Is JSON the CSV of the 21st Century?

It strikes me that JSON might be the CSV of the 21st century. Consider these similarities:
  • They both use POT (plain old text) as their encoding
  • The basic datatypes are strings and numbers. JSON adds booleans and nulls - Yay for progress!
  • The only schema metadata supported is field names
JSON has the major advance of supporting hierarchical and array structures. Of course, this makes it correspondingly more difficult to parse.

CSV has stood the test of time extraordinarily well. According to good 'ol Wikipedia it's been around since at least 1967 - that's over 40 years!

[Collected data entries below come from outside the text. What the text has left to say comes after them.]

# Learned estimates of DFT results for known or invented materials (not calculations)

compound, theory, remark, formation energy per atom [eV/atom]
amorphous Se15Te85, ML-r2SCAN+D3, a learned potential made the glass, 0.1
amorphous Si8Ga6Se86, ML-r2SCAN+D3, a learned potential made the glass, -0.1
amorphous Si80Y20 oxynitride with 23% N, ML-DFT-r2SCAN, a learned potential made the glass, -2.6
non-crystalline AsSbSe (atomic ratio As:Sb:Se = 27:27:46), ML-r2SCAN+D3, a learned potential made the glass, -0.1
amorphous Si69Y24Sc7 oxynitride with 17% N, ML-DFT-r2SCAN, a learned potential made the glass, -2.8
non-crystalline GeAsTeSe (atomic ratio Ge:As:Te:Se = 32:22:25:21), ML-r2SCAN+D3, a learned potential made the glass, 0.0
non-crystalline Si19.6Al11.8Ti2.1La2.1O64.3, ML-DFT-r2SCAN, a learned potential made the glass, -3.0
amorphous S92Ta8 oxynitride with 36% N, ML-DFT-r2SCAN, a learned potential made the glass, -1.5
amorphous Si68La26Ti6 oxide, ML-DFT-r2SCAN, a learned potential made the glass, -3.2
non-crystalline Si15.2Al11.9Sr11.1Ti2.9O47.2N11.8, ML-DFT-r2SCAN, a learned potential made the glass, -2.7
amorphous S51Y41Al8 oxynitride with 23% N, ML-DFT-r2SCAN, a learned potential made the glass, -2.6
non-crystalline Ta17.5Sc7.9Si6.3O68.3, ML-DFT-r2SCAN, a learned potential made the glass, -3.1
non-crystalline Si29Y4.2La1.7O61.1N3.9, ML-DFT-r2SCAN, a learned potential made the glass, -2.9
non-crystalline GaS (atomic ratio Ga:S = 15:85), ML-r2SCAN+D3, a learned potential made the glass, -0.1
non-crystalline Si19.5Sc11.2Mg6.7O62.5, ML-DFT-r2SCAN, a learned potential made the glass, -3.1
non-crystalline SiAsSbSe (atomic ratio Si:As:Sb:Se = 25:7:13:55), ML-r2SCAN+D3, a learned potential made the glass, -0.3
non-crystalline GeSbSe (atomic ratio Ge:Sb:Se = 15:10:75), ML-r2SCAN+D3, a learned potential made the glass, -0.1
non-crystalline AsSbSe (atomic ratio As:Sb:Se = 19:22:59), ML-r2SCAN+D3, a learned potential made the glass, -0.1
non-crystalline AsSe (atomic ratio As:Se = 17:83), ML-r2SCAN+D3, a learned potential made the glass, 0.0
non-crystalline GeSbSe (atomic ratio Ge:Sb:Se = 12:18:70), ML-r2SCAN+D3, a learned potential made the glass, -0.1
non-crystalline Si23.3Al11.5Sr2.2O56.7N6.3, ML-DFT-r2SCAN, a learned potential made the glass, -2.8
non-crystalline Si34.7La2.2O43.5N19.5, ML-DFT-r2SCAN, a learned potential made the glass, -2.3
amorphous S53Sc24Ti14La9 oxide, ML-DFT-r2SCAN, a learned potential made the glass, -2.7
amorphous S8Ge3Ga6Te83, ML-r2SCAN+D3, a learned potential made the glass, 0.0
amorphous Si73Ta14Y13 oxynitride with 18% N, ML-DFT-r2SCAN, a learned potential made the glass, -2.6
non-crystalline GaS (atomic ratio Ga:S = 18:82), ML-r2SCAN+D3, a learned potential made the glass, -0.2
non-crystalline AsSbTeSe (atomic ratio As:Sb:Te:Se = 20:12:56:12), ML-r2SCAN+D3, a learned potential made the glass, 0.1
non-crystalline GeSiTeSe (atomic ratio Ge:Si:Te:Se = 9:16:39:36), ML-r2SCAN+D3, a learned potential made the glass, -0.1
non-crystalline Si24Mg11.6Y1.9O62.5, ML-DFT-r2SCAN, a learned potential made the glass, -3.0
non-crystalline Ge29.3Al6.4O56.6N7.7, ML-DFT-r2SCAN, a learned potential made the glass, -2.1
non-crystalline Si20.8Y10Sr6.3O62.9, ML-DFT-r2SCAN, a learned potential made the glass, -3.3
non-crystalline Sr31.6Si12.3O56.1, ML-DFT-r2SCAN, a learned potential made the glass, -3.1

And CSV is still well supported whereever tabular data is used. Let's see if JSON is still around in 2035... I suspect not, because the half-life of technologies is a lot shorter these days. (Maybe CSV is the stromatolite of file formats!)


It would be nice if JSON had a standard schema notation. (There is JSON-Schema. It copies the XML Schema idea of encoding the schema in JSON. It remains to be seen whether this makes it as easy to use and popular as XML Schema has been. 8^)

And why, o why, do field names have to be in quotes? Ok, I know why technically - they're just strings, and JSON strings need to be in quotes, because they need to be embeddable in JavaScript code. But this is a classic case of a vestigial artifact which has a detrimental effect in a new environment. Nobody should be evaling JSON as just another chunk of Javascript anyway, for obvious security reasons. And in the wider world of JSON use cases following Javascript synax is completely irrelevant.

YAML seems to have a lot advantages over JSON as a rich textual format. For instance, it has minimal use of quotes, and a richer, extensible set of datatypes including timestamps and binary (WKB, anyone?). But it's going to be pretty hard to dislodge JSON, which is solidly entrenched for all the wrong reasons.